Map() function freezes on large dataset

Hi, I’m trying to use map on a dataset of size about 100GB, it hangs every time. I tried a lot of parameters combinations but it always hangs.
I cannot even use for loop, values of the dictionary are not modified in a loop. But, the for loop doesn’t hang it only has no effect.

I think the problem is in the I/O operations done in the map function, but I don’t know what the problem exactly is.

This is the last error after hanging for 15 mins at 10%

Hi! This error seems to come from ipython bug, not from datasets. It would help if you could verify this by running the code outside the ipython env.

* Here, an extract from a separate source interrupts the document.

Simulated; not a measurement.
{"formula": "Sr8Rh3TiO16", "space_group": "I-42m", "property": "Bader charges", "method": {"name": "r²SCAN, with Bader's analysis of the density", "program": "our DFT code", "known_error": "In our tests on over 100 crystals, our DFT code's and VASP's mean charges of an element differed by 0.01 e in the median, and by about 0.3 e at most, in perchlorates, where our DFT code's match a calculation with all the electrons."}, "notes": ["Sites are numbered by element in the order of the structure's list, and are given only where an element's atoms differ by 0.05 e or more.", "A Bader charge is not an oxidation state: in a salt it's usually smaller, and in an alloy it also counts how the atoms share the space.", "Our own script averages the atoms' charges, and gives any maximum of the density on a bond between two like atoms of a non-metal or metalloid to those atoms.", "Electrons between the atoms, as in an electride, count as an atom's unless the density has a maximum there.", "The remaining notes are on the crystal's structure and ground state.", "Without a U, r²SCAN can turn an insulating oxide or halide with moments into a metal.", "r²SCAN can give a metal moments that are too large, or that the real one lacks, and can choose the wrong order."], "caution": "The crystal's structure or ground state is in some doubt; see the notes after the results.", "values": {"mean_charges_e": {"Sr": 1.6, "Rh": 1.6, "Ti": 2.3, "O": -1.24}, "charges_of_unlike_sites_e": {"O1": -1.27, "O2": -1.41, "O3": -1.3, "O4": -1.09, "O5": -1.23}, "mean_basin_volumes_Å3": {"Sr": 16.3, "Rh": 10.4, "Ti": 6.6, "O": 13.4}}, "structure": {"cell": {"a": 5.485, "c": 25.431}, "sites": [["Sr", "4e", 0, 0, 0.1761], ["Sr", "4e", 0, 0, 0.3243], ["Sr", "8h", 0, 0.5, 0.072], ["Rh", "2a", 0, 0, 0], ["Rh", "4d", 0, 0.5, 0.25], ["Ti", "2b", 0, 0, 0.5], ["O", "4e", 0, 0, 0.0792], ["O", "4e", 0, 0, 0.4215], ["O", "8h", 0, 0.5, 0.1691], ["O", "8i", 0.2057, 0.2057, 0.25], ["O", "8i", 0.2475, 0.2475, 0.5]], "relaxed_in": "r²SCAN", "starting_structure": "a guess, made by putting other elements into another crystal's structure, and relaxing or resizing it with learned potentials"}, "ground_state": {"method": "r²SCAN", "program": "our DFT code", "energy_above_hull_meV_per_atom": 0, "magnetic_order": "ferromagnetic", "kind_of_order_is_decided_in_this_method": false}, "notes_on_the_results": {"notes": ["The remaining notes are on the crystal's structure and ground state.", "The magnetic order is undecided, since the lowest states are too close to rank with confidence.", "A distortion to a lower symmetry strains the crystal by up to 0.3% and shifts atoms by up to 0.02 Å, which is averaged out in the structure that is given.", "The ground state leaves out spin–orbit coupling, which is strong on Rh, and can change or remove the moments, and with them the order and any gap."]}, "run_times": {"this_property": ["Our DFT code, r²SCAN single point with Bader charges (28 atoms, 243 k-points, spin-polarised): 3.7 min on 16 vCPUs (Intel Xeon)."]}}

@mariosasko I did, it ran to completion but I think there is a huge overhead.
I can iterate on the dataset in 10 mins, and it takes 30 mins to save the dataset on the disk. but the map function took about 4 hrs to finish.
I don’t know what the problem is exactly but I think it’s a disk bottleneck as map tries to read data from the disk and save to the cache simultaneously.

You can probably make the map faster by reducing the number of processes to, e.g., num_proc=os.cpu_count().

@mariosasko Great, thanks!

Is there a way to find out more precisely what the bottleneck is? My num_proc is a t cpu_count but it still takes unreasonably long to save at the end of processing (or when writer_batch_size is reached.

Is it possible to disable the saving to disk entirely and only keep the map result in memory? keep_in_memory sounds like it does that but doesn’t seem to actually do it.

for me it for some reason only happens when I create PIL image columns during the mapping fn.
If instead I convert PIL images to bytes, the map doesn’t freeze. Same exact dataset.

@lhoestq do you have ideas?

Could you share the code of the function you pass to map ? And also the version where you convert PIL Images to bytes ?

Can you also share some information about your operating system (windows/max/linux ?) and your version of pyarrow and datasets ?

# Disable disk caching
from datasets import set_caching_enabled

Regarding the num_procs: What environment (OS)? And what functionality are u actually using in your map call(s)? Iterating a dataset is one thing, thats simply reading over a dataset, basically: Exactly what a dataset is made for, during mapping you actually do alterations.

Simplest solution: After you did all your mapping, then save your dataset fully processed and usable to disk - and load it already mapped and usable from disk when you need it.

Finally NVMe can really shine -laugh-